Coyotes' Travis Dermott becomes first NHL player to defy league's Pride Tape ban

The NHL has yet to say whether or not it will discipline Dermott for his defiant display of allyship on Saturday.

Travis Dermott doesn't seem too worried about a silly little ban. (Photo via X/@trentl14)
Travis Dermott doesn't seem too worried about a silly little ban. (Photo via X/@trentl14)

Arizona Coyotes defenseman Travis Dermott wrapped Pride Tape around the top of his stick on Saturday, becoming the first player to openly challenge the NHL’s controversial ban.

Trent Leith first noticed Pride Tape on Dermott’s stick during the Coyotes’ 2-1 win against the Anaheim Ducks.

The NHL told The Athletic's Ian Mendes it "will review it in due course" when asked if the Coyotes blueliner will face any discipline for defying the league's new, murky rule.

One of the founders of Pride Tape, Kristopher Wells, told Front Office Sports' A.J. Perez that Dermott reached out to the company and place an order right when the ban was reported prior to the season.

"We will happily send Pride Tape to any other NHL player that wants to join Travis and visibly demonstrate their allyship," Wells added.

Jeff McLean, another one of Pride Tape's co-founders, told The Athletic on Saturday that Dermott ordered additional rolls of last week, with the intention of donning it regularly this season.

"It means everything. It’s so incredibly powerful," McLean said of Dermott's decision to defy the controversial ban. "With tape not being allowed on the ice for warmups, we know from history how important these visual messages are. It just takes one person to do something powerful."
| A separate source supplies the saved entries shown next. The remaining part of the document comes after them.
Approximate values from a learned model for possibly hypothetical materials (not calculations).

Q: What does ML-r2SCAN meta-GGA give for Pt4Sc4Y5 [I4/m]?
A: The speed of longitudinal sound waves is 3.8 km s⁻¹.

Task: estimate the ML-r2SCAN meta-GGA result for In4MgSc5 [P4/mmm].
Answer: speed of longitudinal sound waves 4.7 km s⁻¹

Surrogate-model predictions (not simulated directly):

With ML-r2SCAN, quasi-harmonic to first order, we obtain for perovskite SrBiO3 an average linear CTE at 300 K (r2SCAN) of 11 10⁻⁶/K.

Brian Burke — former NHL GM and one of hockey's most outspoken LGBTQ+ advocates — also lauded Dermott for the move.

"Travis continues to be a courageous leader in LGBTQ+ allyship," Burke wrote on social platform X (formerly Twitter). "I hope other players follow his example." Burke wrote.

Last season, seven NHL players decided not to wear Pride Night jerseys, prompting the league to drop all themed warm-up uniforms for 2023-24 before specifically banning Pride Tape in a strange corresponding move.
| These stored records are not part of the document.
ML-r2SCAN+rVV10 predicts that glassy 49SiO2–21ZrO2–19TiO2–11WO3 (mol%) (remark: a learned potential made the glass) has a formation energy per atom (E_form) of -3.04 eV atom⁻¹.
ML-HSE06 predicts that NaAsS2 (11-1) in C2/c (from the bulk band edges) has an ionization energy of 5.33 eV.
ML-RPBE predicts that BeGeAs2 (120) in P2_1 has a RPBE adsorption energy of Cl of -0.81 eV.
ML-r2SCAN predicts that Ba3SrAg2 in C2/m has a formation energy from the elements of -0.16 eV atom⁻¹.
ML-HSE06 gives Sn2IrSe4O2 in Pmma an estimated band gap of 0.00 eV.
ML-r2SCAN+U predicts that LiTmHfSO6 in P-1 has a bulk modulus B_0 of 107 GPa.
ML-r2SCAN+rVV10 gives Au2AsSe3 (112) in Pnma a workfunction of 5.16 eV.
ML-r2SCAN gives Sr3MgSi2O8 (310) in C2/c an ionization energy of 5.86 eV.
ML-r2SCAN with HSE06 band edges gives substitutional Mg on the Sc site in Sc4In2O9 in P-3c1 (remark: further charges may be stable) an E(0/-) - E_VBM of 0.97 eV.
ML-r2SCAN predicts that the (100) surface of KCuS in Ccc2 has a surface energy per unit area of 0.24 J/m2.
ML-r2SCAN, quasi-harmonic to first order gives HfNiGe in Pnma a direction-averaged linear expansion coefficient α_L(300 K) computed with the r2SCAN functional of 9.3 10⁻⁶/K.
ML-HSE06 + spin-orbit coupling gives the In0.1875Al0.125Ga0.6875As0.375P0.625/Ge heterojunction, (110) orientation, at the in-plane lattice constant of GaAs (remark: this method failed a lab check) a ΔE_c (Ge relative to In0.1875Al0.125Ga0.6875As0.375P0.625) of -0.25 eV.
ML-r2SCAN+U predicts that MgIn2CrF6 in I4/mmm has a hole effective mass m_h* of 8.9 mₑ.
ML-r2SCAN+rVV10 predicts that glassy Si0.81La0.11Zr0.08O1.162N0.522 (remark: a learned potential made the glass) has an E of 110 GPa.
ML-r2SCAN with HSE06 band edges gives substitutional Pt on the Rb site in CsRbSc2O4 in Pc (remark: further charges may be stable) an E(+/0) - E_VBM of 2.28 eV.
ML-HSE06 predicts that Nd3Si2Se8Br (110) in C2/c (from the bulk band edges) (remark: 4f levels left out) has an ionization energy of 6.58 eV.
ML-HSE06 with spin-orbit coupling where it matters, over all directions gives Sr3AcLa2Sc3O12 in C2/c (carriers: electrons) an electron band mass of 1.11 mₑ.
ML-r2SCAN gives FeTiB2O6 in P-1 an electron band mass of 7.7 mₑ.
ML-PBEsol predicts that Ti3Si4 in Cmmm has a bulk resistivity at room temperature of 22.7 μΩ·cm.
ML-r2SCAN gives MgZr7 (311) in Fm-3m a workfunction of 3.54 eV.
ML-r2SCAN gives the AuCu3–c-BN(001) interface a γ_int of 4.84 J/m2.
ML-r2SCAN with HSE06 band edges predicts that the VSi2–3C-SiC(110) interface (remark: this method failed a lab check) has a Schottky barrier height for electrons of 0.51 eV.
ML-r2SCAN with HSE06 band edges predicts that substitutional Cl on the O site in triclinic CaGe2O5 (Δμ at the growth limit of lowest defect ΔH_f) (remark: further charges may be stable) has a formation energy with the Fermi level at midgap of 1.59 eV.
ML-r2SCAN gives Co2Ge2Pt3S8O3 in Pmc2_1 a hole effective mass m_h* of 1.94 mₑ.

Connor McDavid and a slew of other NHL players expressed disappointment in the move, yet there was also a common theme of the decision being out of their control. Considering how often hockey players are expected to fall in line, many wondered if anyone would risk a fine or some other consequence by using Pride Tape.

Dermott began, at least, to answer that on Saturday.